I am trying to solve the following proof: Let $||$ be the Lebesgue outer measure. Show that if $|B|=0$ then $|A\cup B|=|A|$. If I consider $B=\{x_1,x_2,….\}$ this is easy enough. Consider an arbitrary open covering of $A \subset \cup_{i=1}^{\infty} I_i$. Let us consider the open covering for $B\subset\cup_{n=1}^{\infty}(x_n-\frac{\epsilon}{2^n},x_n+\frac{\epsilon}{2^n})$. Then
Consider the open covering of $A\cup B\subset \cup_{n=1}^{\infty}\bigg\{ I_n\cup (x_n-\frac{\epsilon}{2^n},x_n+\frac{\epsilon}{2^n})\bigg\}$. Then we get
$$|A\cup B|\le \sum_{n=1}^{\infty}l(I_n)+\epsilon\sum_{n=0}^{\infty}\frac{1}{2^n}= \sum_{n=1}^{\infty}l(I_n)+2\epsilon.$$
Since the covering for A was arbitrary:
$$|A\cup B|\le |A|+2\epsilon.$$
Letting $\epsilon \rightarrow 0$
$$|A\cup B|\le |A|.$$ The reverse inequality holds by monotonicity.
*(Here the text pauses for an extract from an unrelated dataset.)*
{"formula": "Ba2YMoO6", "sg": "I4/mmm", "xc": "r2SCAN+U shifted to the HSE06 gap", "refractive index for 589 nm light polarised normal to the c axis": 2.25, "c-axis refractive index at 589 nm": 2.31}
{"formula": "C18H30N4S2", "sg": "P-1", "xc": "r2SCAN+rVV10 shifted to the HSE06 gap", "589 nm refractive index along an indicatrix axis inclined at 26° to b": 1.57, "refractive index at 589 nm at 29° to the c axis": 1.75, "refractive index at 589 nm in a direction 31° from the a axis": 1.79}
{"formula": "LiAgPdBr6", "sg": "P-31c", "xc": "r2SCAN+rVV10 shifted to the HSE06 gap", "refractive index for 589 nm light polarised normal to the c axis": 2.43, "c-axis refractive index at 589 nm": 2.06}
{"formula": "AlB12H12", "sg": "P-1", "xc": "r2SCAN+rVV10 shifted to the HSE06 gap", "refractive index n for 589 nm light polarised nearly perpendicular to (010)": 2.00, "index of refraction at 589 nm almost perpendicular to the ab-plane": 2.12, "refractive index at 589 nm in a direction 4° from the a axis": 2.38}
{"formula": "CaScNpO6", "sg": "P-31c", "xc": "r2SCAN shifted to the HSE06 gap", "refractive index for 589 nm light polarised normal to the c axis": 2.21, "c-axis refractive index at 589 nm": 2.01}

I can't think of another set $B$ that would have measure zero that is not a countable set of singletons. If there is can anyone provide an example?
Best Answer
The middle thirds set of Cantor, i.e. the set of all numbers in the interval $[0,1]$ whose ternary expansion does not contain the digit $1$, is an uncountable set of Lebesgue measure zero.